Exercise passage:

Mar 31 2017

Hive Chicago Buzz 2017 Recap

#hivebuzz, Go Hive Chi, Hive HQ

Over two days and more than 30 sessions, workshops, and exhibits, Mozilla hosted 135 participants to celebrate progress, share their work, and activate new solutions in education.  The third annual Hive Chicago Buzz, March 17-18, 2017, was our best event yet!

Our goal for HCB17 was to empower leaders to activate solutions in education.

Video credit: Nat Soti, Zero One Projects

What Happened

In addition to the Day 1 “science fair” of projects from within and beyond the network, you can see the diverse collection of Day 2 skillshares and working sessions at:

http://schedule.hivechicagobuzz.org/

 

The 45- to 90-minute skillshares shared information over a wide range of topics, including:

  • Pittsburgh’s Rec2Tech project, which addresses the lack of reliable Internet access in many communities by turning recreation centers into technology centers (http://rec2techpgh.org/);
  • Chicago City of Learning’s new report, which provides data on its collective effort to increase youth opportunity and equity by broadening access to citywide learning opportunities (https://chicagocityoflearning.org/);
  • Smart Chicago’s Youth-Led Tech, a technology mentoring program that serves youth ages 13-18 in a growing number of Chicago neighborhoods and at the Cook County Juvenile Temporary Detention Center; and
  • Organizational Digital Security 101 that builds on CHI Hack Night’s guidelines for “Better living through online security & encryption” (https://chihacknight.org/).

Exercise brief: List the four skillshare topics that the Hive Chicago Buzz 2017 recap names with bullet points, giving only the name of each project, report, program or session along with any city or organization credited with it.

Data section:
| compound | space group | system | functional | remark | result |
|---|---|---|---|---|---|
| β-Si₃N₄ | P6₃/m | Rh at an interstitial site, total magnetization (μB): 1 for q = 0, 0 for q = -1 | HISS | such values missed their lab check | reorganization energy in charge state 0, from the optimized geometry of charge state -1 1.09 eV; Huang–Rhys factor in charge state 0, starting from the geometry of charge state -1 50; ħω_eff, charge state q = 0, along the 0/-1 configuration coordinate 18 meV; reorganization energy in charge state -1, from the optimized geometry of charge state 0 1.27 eV; Huang–Rhys factor in charge state -1, starting from the geometry of charge state 0 51; ħω_eff, charge state q = -1, along the 0/-1 configuration coordinate 22 meV |
| α-quartz SiO₂ | P3₂21 | defect pair of a vacant O site and a vacant Si site, total magnetization (μB): 1 for q = +1, 0 for q = 0 | HISS | one charge is never the lowest (negative U); such values missed their lab check | reorganization energy in charge state +1, from the optimized geometry of charge state 0 1.94 eV; Huang–Rhys factor in charge state +1, starting from the geometry of charge state 0 51; ħω_eff, charge state q = +1, along the +1/0 configuration coordinate 33 meV; reorganization energy in charge state 0, from the optimized geometry of charge state +1 2.25 eV; Huang–Rhys factor in charge state 0, starting from the geometry of charge state +1 52; ħω_eff, charge state q = 0, along the +1/0 configuration coordinate 39 meV |
| zinc-blende Si₀.₅Ge₀.₅ | - | Si-site Hg, chemically ordered alloy, total spin moment of 1 μ_B in the -1 charge state and 0 μ_B in the -2 charge state | HISS | such values missed their lab check | reorganization energy in charge state -1, from the optimized geometry of charge state -2 0.15 eV; Huang–Rhys factor in charge state -1, starting from the geometry of charge state -2 9.3; ħω_eff, charge state q = -1, along the -1/-2 configuration coordinate 16 meV; reorganization energy in charge state -2, from the optimized geometry of charge state -1 0.17 eV; Huang–Rhys factor in charge state -2, starting from the geometry of charge state -1 9.1; ħω_eff, charge state q = -2, along the -1/-2 configuration coordinate 18 meV |
| baddeleyite-type HfO₂ | - | Ti at an interstitial site, total magnetization (μB): 0 for q = 0, 1 for q = -1 | DFT-HSE06 | the spin is unsure; a lower electronic state was found; such values missed their lab check | reorganization energy in charge state 0, from the optimized geometry of charge state -1 0.83 eV; Huang–Rhys factor in charge state 0, starting from the geometry of charge state -1 40; ħω_eff, charge state q = 0, along the 0/-1 configuration coordinate 15 meV; ħω_eff, charge state q = -1, along the 0/-1 configuration coordinate 22 meV |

Calculated properties

[r²SCAN] NiMo3B3 (Cmcm, no. 63): magnetic moment = 0.00 μB per atom
[HSE06] Sc2TeSe2 (Immm, no. 71): theoretical bandgap = 1.33 eV
[r²SCAN] Au3Zn2CuSi2Te8 (P-4, no. 81): magnetic moment = 0.00 μB per atom
[Boltzmann transport at a constant relaxation time (r2SCAN's bands fitted to HSE06's, with spin-orbit coupling)] orthorhombic silver indium disulfide, temperature: 600, bands: hse06, doping: 19: Seebeck coefficient at 600 K and an electron concentration of 10¹⁹ cm⁻³ in the constant relaxation time approximation = -174 μV/K, electron conductivity effective mass at 600 K and a carrier concentration of 10¹⁹ cm⁻³ = 0.20 m_e, Fermi surface complexity factor at an electron concentration of 10¹⁹ cm⁻³ and 600 K = 0.8, maximum n-type power factor at 600 K (τ = 10 fs) = 4.5 μW/(cm K²), n-type PF_max (best axis, 600 K, τ = 10 fs) = 4.9 μW/(cm K²), best-to-worst-axis S²σ ratio at 600 K, at the electron concentration that maximises the best-axis S²σ = 1.2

Simulation summary

Within DFT (r2SCAN), the Al1 Ge1 Nd1 O6 Sr1 (100) surface (P42/m) (remark: may be polar) is found to have a γ_surf of 1.7 J/m^2.
Within DFT (r2SCAN), the Na1 O32 W12 Y5 (102) surface (P2/m) (remark: may be polar) is found to have a γ_surf of 1.4 J/m^2.
Within r2SCAN+rVV10, the (100) surface of rock-salt LaS (Fm-3m) is found to have a γ_surf of 0.8 J/m^2.
Within DFT (r2SCAN), the Al1 Ni1 Sc1 (11-20) surface (P-62m) (no spin) is found to have a γ_surf of 1.8 J/m^2.
Within r2SCAN+rVV10, the (110) surface of In4SbAsP2 (I-4) is found to have a γ_surf of 0.7 J/m^2.
Within r2SCAN+rVV10, the ordered RbCdBr0.5Cl2.5 (011) surface (Pmc21) is found to have a γ_surf of 0.3 J/m^2.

Answer to the problem:
- Pittsburgh’s Rec2Tech project
- Chicago City of Learning’s new report
- Smart Chicago’s Youth-Led Tech
- Organizational Digital Security 101, which builds on CHI Hack Night’s guidelines